And a related question: Design advice: Classic boss/worker program memory consumption.

Did you also consider/bench a threaded version?

Might there be a practical way to manage multiple malloc areas in one perl process? A separate arena (mmap) per package? This could improve locality, and also segment the data so that CoW benefits are subdivided.


Comment on Re^2: To Fork or Not to Fork (bottle necks)
Re^3: To Fork or Not to Fork (!threads)
by tye (Cardinal) on Jul 01, 2014 at 19:44 UTC

    No, we didn't consider using threads (nor what Perl 5 calls "threads"). If using threads offered any performance benefits for our use case, the benefits would be truly trivial.

    The cost of using threads in terms of complexity would not be trivial. In some cases, you can use Perl threads with the Perl code mostly untouched and the added complexity is mostly just hiding inside of the perl executable. Though it will also add operational complexity when it comes to trouble shooting and similar tasks. But that complexity inside the perl executable very often doesn't stay completely hidden (go read the p5p thread on why Perl threads have been "depreciated", if you aren't familiar with the typical experience of trying to use Perl threads).

    But I don't think this is even one of those cases.
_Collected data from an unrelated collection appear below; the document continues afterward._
formula  method  result
B-for-Si substitution at plane 3, site 1 (4-fold coordinated by Si) in a-Ti0.50Si0.50-on-Si contact sample 26  r2SCAN (our DFT code, unrelaxed)  ΔE_seg (bulk reference) -0.963 eV; change in electron Schottky barrier height 0.352 eV
Se-for-Si substitution at plane 1, site 1 (4-fold coordinated by Si) in a-Ti0.33Si0.67-on-Si contact sample 4  r2SCAN (VASP, relaxed)  ΔE_seg (bulk reference) -1.90 eV; change in electron Schottky barrier height -0.402 eV; dopant-induced volume change ΔV -3.06 Å^3
As_Si on the film side of the a-Ti0.50(Si,Ge)0.50/Si0.5Ge0.5 contact (wide sample 6, site 6, neighbors: 2 Ti + 2 Ge + 1 Si)  HSE06+SOC  ΔE_seg (bulk reference) -1.36 eV; change in electron Schottky barrier height -0.0272 eV
amorphous Ti0.62(Si,Ge)0.38 contact to Si0.5Ge0.5 with S substituting for Si in the film (site 1 of sample 4, neighbours: 9 Ti, 1 Ge)  PET-MAD (a learned potential, unrelaxed)  ΔE_seg (bulk reference) -1.83 eV
Sb for Si in plane 1 (site 1, with 2 Ge and 2 Si as neighbours) at a contact of amorphous Ti0.50(Si,Ge)0.50 on Si0.5Ge0.5, sample 11  r2SCAN (VASP, relaxed, spin orbit: False)  ΔE_seg (bulk reference) -1.04 eV; change in electron Schottky barrier height -0.449 eV; dopant-induced volume change ΔV 8.96 Å^3
Al in a void of the film (site 1, with 1 Ti, 2 Ge and 1 Si as neighbours) at a contact of amorphous Ti0.50(Si,Ge)0.50 on Si0.5Ge0.5, sample 11  r2SCAN (VASP, relaxed)  ΔE_seg (bulk reference) 0.0457 eV; change in electron Schottky barrier height -0.0973 eV; dopant-induced volume change ΔV 0.677 Å^3
S substituting for Si in plane 4 (site 1, 4 Si neighbors) at the a-Ti0.50Si0.50/Si interface, wide sample 9  PET-MAD (a learned potential, unrelaxed)  ΔE_seg (bulk reference) -0.1 eV
Ga for Si in plane 2 (site 1, with 4 Si as neighbours) at a contact of amorphous Ti0.33Si0.67 on Si, sample 2  PET-MAD (a learned potential, unrelaxed)  ΔE_seg (bulk reference) 0.171 eV
Ga-for-Si substitution at plane 3, site 1 (4-fold coordinated by Si) in a-Zr0.50Si0.50-on-Si contact sample 3  HSE06 (our DFT code, unrelaxed)  ΔE_seg (bulk reference) -0.731 eV; change in electron Schottky barrier height 0.669 eV
Sn substituting for Si in atomic layer 1 of the interface between amorphous Ti0.50Si0.50 and Si (site 3, coordinated by 4 Ti and 2 Si, sample 14)  r2SCAN (VASP, relaxed)  ΔE_seg (bulk reference) -0.317 eV; change in electron Schottky barrier height -0.0222 eV; dopant-induced volume change ΔV 9.19 Å^3
In substituting for Si in atomic layer 4 of the interface between amorphous Ti0.50Si0.50 and Si (site 4, coordinated by 1 Ti and 4 Si, sample 11)  PET-MAD (a learned potential, unrelaxed)  ΔE_seg (bulk reference) -0.381 eV
sample 9 of the Si0.5Ge0.5/amorphous Ti0.50(Si,Ge)0.50 junction with Si replaced by Sn at site 1 of plane 1 (neighbour shell of 1 Ti, 2 Ge and 2 Si)  r2SCAN (our DFT code, on VASP's structure, spin orbit: False)  ΔE_seg (bulk reference) 0.0813 eV; change in electron Schottky barrier height -0.0266 eV
amorphous Ti0.33Si0.67 contact on Si (sample 2) with C at void site 2 of the film, next to 1 Ti and 2 Si atoms  r2SCAN (VASP, relaxed)  ΔE_seg (bulk reference) -1.01 eV; change in electron Schottky barrier height -0.102 eV; dopant-induced volume change ΔV -3.67 Å^3
Ga for Si in plane 4 (site 1, with 1 Ge and 3 Si as neighbours) at a contact of amorphous Ti0.33(Si,Ge)0.67 on Si0.5Ge0.5, sample 2  r2SCAN (VASP, unrelaxed)  ΔE_seg (bulk reference) 0.184 eV; change in electron Schottky barrier height 0.627 eV
sample 3 of the Al-doped a-Pt0.50Si0.50/Si contact (dopant on Si site 10 of the film, coordination shell of 5 Pt)  r2SCAN (VASP, relaxed)  ΔE_seg (bulk reference) -1.83 eV; change in electron Schottky barrier height 0.0198 eV; dopant-induced volume change ΔV -0.174 Å^3
As for Si in the film (site 1, with 6 Ti and 2 Si as neighbours) at a contact of amorphous Ti0.50Si0.50 on Si, sample 11  r2SCAN (VASP, unrelaxed)  ΔE_seg (bulk reference) -0.455 eV; change in electron Schottky barrier height -0.0201 eV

Since the workers spawn other executables to do parts of the transcoding and spawning jobs involves waiting for SIGHCLD and mixing signals and threads is often pointed out as a bad idea, I suspect that the Perl code would actually have to get significantly more complex.

    So I didn't even consider adding significant complexity in at least 2 or 3 layers for a possible but at-most-trivial performance gain and maybe a (likely trivial) performance decrease.